WHAT THE TASK REQUIRES -> Give the number of lines in the records that include the word "beta", and nothing besides.

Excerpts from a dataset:
• • • • • • •

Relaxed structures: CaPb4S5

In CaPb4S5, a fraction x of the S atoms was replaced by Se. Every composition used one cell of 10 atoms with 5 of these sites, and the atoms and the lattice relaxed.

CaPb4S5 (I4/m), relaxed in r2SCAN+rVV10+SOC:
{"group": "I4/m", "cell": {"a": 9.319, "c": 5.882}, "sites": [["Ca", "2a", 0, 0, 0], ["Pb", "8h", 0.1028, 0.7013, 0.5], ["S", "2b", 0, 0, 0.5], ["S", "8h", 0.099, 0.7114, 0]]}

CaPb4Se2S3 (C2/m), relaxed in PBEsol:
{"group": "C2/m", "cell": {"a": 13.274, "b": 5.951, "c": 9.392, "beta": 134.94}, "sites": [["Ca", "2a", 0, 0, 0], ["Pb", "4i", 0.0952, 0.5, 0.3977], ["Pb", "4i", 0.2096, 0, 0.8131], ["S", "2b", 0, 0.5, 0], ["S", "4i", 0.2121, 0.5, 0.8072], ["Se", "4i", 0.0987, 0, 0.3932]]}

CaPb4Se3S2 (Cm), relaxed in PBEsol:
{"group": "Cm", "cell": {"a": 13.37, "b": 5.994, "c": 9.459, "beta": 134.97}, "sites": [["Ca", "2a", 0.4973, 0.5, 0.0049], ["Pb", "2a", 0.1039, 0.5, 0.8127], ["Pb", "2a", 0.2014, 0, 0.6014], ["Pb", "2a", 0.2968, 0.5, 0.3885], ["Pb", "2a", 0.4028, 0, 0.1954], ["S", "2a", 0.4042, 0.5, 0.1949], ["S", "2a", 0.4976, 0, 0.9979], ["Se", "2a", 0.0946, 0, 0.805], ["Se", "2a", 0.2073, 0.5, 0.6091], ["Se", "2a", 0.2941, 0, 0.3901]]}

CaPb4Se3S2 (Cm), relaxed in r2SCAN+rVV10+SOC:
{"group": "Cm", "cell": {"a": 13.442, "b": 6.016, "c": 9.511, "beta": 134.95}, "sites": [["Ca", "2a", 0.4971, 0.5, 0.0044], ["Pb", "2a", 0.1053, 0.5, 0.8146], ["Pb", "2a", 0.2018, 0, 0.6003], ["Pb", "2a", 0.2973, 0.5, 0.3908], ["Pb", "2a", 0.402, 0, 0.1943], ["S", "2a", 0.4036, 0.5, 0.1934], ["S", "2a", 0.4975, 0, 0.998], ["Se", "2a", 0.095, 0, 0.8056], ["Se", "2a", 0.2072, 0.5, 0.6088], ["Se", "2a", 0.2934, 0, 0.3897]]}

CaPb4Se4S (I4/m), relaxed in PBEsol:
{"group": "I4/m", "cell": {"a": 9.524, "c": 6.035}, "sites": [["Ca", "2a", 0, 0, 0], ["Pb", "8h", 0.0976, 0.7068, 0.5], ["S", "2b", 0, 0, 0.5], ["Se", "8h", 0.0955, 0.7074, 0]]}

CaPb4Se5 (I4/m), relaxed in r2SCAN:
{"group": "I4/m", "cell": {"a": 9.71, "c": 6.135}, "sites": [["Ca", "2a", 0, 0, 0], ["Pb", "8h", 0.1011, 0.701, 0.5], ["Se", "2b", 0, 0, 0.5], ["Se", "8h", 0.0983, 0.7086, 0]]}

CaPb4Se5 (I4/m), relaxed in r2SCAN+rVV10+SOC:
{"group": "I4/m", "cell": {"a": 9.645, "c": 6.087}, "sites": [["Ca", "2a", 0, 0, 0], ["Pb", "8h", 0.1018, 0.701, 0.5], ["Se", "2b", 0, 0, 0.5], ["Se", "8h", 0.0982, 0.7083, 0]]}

• • • • • • •

SOLVED PROBLEM -> 3